Exactly the lines from the first line of the listing through the line containing "7.3451 0 7.3451" should appear in the output, unchanged.

Input material
·····
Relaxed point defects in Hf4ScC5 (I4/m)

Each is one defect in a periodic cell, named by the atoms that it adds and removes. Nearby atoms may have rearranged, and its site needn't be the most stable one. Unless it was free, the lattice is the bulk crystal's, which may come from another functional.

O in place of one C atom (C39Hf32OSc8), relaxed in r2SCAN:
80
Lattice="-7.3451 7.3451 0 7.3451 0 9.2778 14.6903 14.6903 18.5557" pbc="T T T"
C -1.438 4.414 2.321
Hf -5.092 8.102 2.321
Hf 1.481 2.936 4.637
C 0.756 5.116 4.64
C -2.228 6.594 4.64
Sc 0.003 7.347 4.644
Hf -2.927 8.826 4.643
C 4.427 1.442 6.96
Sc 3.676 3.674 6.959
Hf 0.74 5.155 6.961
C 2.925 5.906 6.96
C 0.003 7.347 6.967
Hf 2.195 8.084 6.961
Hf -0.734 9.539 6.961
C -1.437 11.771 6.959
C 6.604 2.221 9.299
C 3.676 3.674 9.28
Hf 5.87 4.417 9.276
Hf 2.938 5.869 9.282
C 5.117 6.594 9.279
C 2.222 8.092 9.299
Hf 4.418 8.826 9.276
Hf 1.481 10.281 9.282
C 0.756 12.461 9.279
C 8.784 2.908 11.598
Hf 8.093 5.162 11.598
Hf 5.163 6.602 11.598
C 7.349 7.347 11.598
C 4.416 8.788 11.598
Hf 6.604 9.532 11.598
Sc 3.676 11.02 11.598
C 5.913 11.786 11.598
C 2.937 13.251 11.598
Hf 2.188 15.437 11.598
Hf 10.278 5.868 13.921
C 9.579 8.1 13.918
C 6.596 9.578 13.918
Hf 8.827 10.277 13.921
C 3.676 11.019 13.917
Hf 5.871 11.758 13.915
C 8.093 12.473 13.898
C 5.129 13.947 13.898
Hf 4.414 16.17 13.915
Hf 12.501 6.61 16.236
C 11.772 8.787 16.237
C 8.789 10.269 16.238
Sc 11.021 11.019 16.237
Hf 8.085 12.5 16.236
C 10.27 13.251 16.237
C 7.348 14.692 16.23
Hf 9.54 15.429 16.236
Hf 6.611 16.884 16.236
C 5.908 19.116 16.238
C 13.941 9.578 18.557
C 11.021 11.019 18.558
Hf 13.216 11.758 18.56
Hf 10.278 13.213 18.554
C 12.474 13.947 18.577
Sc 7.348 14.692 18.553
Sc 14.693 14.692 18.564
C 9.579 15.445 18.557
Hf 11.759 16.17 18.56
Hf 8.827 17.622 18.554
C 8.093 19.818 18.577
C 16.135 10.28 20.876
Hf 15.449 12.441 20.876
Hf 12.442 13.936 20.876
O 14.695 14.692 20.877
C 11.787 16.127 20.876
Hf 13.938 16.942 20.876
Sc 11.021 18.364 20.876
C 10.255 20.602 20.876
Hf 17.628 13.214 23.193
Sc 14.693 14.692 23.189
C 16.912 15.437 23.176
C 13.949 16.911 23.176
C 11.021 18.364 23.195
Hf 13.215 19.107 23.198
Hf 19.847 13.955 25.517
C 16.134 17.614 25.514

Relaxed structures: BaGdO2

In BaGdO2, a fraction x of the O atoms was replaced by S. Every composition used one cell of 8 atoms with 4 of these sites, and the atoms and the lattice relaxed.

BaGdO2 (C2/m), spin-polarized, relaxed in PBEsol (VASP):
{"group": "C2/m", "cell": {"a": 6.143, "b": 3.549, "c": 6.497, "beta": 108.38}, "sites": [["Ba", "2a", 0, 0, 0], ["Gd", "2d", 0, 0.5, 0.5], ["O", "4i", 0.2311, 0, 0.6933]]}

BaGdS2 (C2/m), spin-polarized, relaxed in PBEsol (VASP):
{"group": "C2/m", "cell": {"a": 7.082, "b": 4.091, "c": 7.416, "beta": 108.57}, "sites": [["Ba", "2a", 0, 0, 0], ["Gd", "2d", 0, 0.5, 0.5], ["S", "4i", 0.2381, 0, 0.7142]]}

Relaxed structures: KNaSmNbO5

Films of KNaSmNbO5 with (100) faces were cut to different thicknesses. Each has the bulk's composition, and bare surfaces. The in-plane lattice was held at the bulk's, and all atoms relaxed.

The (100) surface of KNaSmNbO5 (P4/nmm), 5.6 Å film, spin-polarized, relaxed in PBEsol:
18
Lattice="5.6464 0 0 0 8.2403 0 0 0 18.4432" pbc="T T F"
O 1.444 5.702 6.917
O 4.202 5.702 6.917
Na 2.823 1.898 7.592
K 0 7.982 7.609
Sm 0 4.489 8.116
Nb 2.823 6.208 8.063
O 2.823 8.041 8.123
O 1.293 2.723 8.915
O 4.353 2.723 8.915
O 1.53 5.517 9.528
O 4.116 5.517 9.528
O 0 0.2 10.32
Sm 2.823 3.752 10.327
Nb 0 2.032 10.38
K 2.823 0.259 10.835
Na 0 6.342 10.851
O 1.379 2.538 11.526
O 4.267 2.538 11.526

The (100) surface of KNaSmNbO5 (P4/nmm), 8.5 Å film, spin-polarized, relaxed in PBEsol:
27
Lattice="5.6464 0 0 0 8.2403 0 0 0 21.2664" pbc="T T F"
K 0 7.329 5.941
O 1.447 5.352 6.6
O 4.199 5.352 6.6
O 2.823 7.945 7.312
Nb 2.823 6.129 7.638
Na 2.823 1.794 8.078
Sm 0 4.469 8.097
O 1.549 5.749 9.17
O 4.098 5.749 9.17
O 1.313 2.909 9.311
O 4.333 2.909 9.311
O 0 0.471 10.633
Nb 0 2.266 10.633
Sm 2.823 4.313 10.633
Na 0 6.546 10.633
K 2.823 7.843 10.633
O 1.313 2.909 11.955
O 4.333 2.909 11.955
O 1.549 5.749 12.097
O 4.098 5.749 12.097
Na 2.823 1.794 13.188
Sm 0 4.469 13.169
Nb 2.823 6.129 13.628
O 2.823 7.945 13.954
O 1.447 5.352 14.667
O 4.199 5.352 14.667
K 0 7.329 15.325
·····
Final answer
Relaxed point defects in Hf4ScC5 (I4/m)

Each is one defect in a periodic cell, named by the atoms that it adds and removes. Nearby atoms may have rearranged, and its site needn't be the most stable one. Unless it was free, the lattice is the bulk crystal's, which may come from another functional.

O in place of one C atom (C39Hf32OSc8), relaxed in r2SCAN:
80
Lattice="-7.3451 7.3451 0 7.3451 0 9.2778 14.6903 14.6903 18.5557" pbc="T T T"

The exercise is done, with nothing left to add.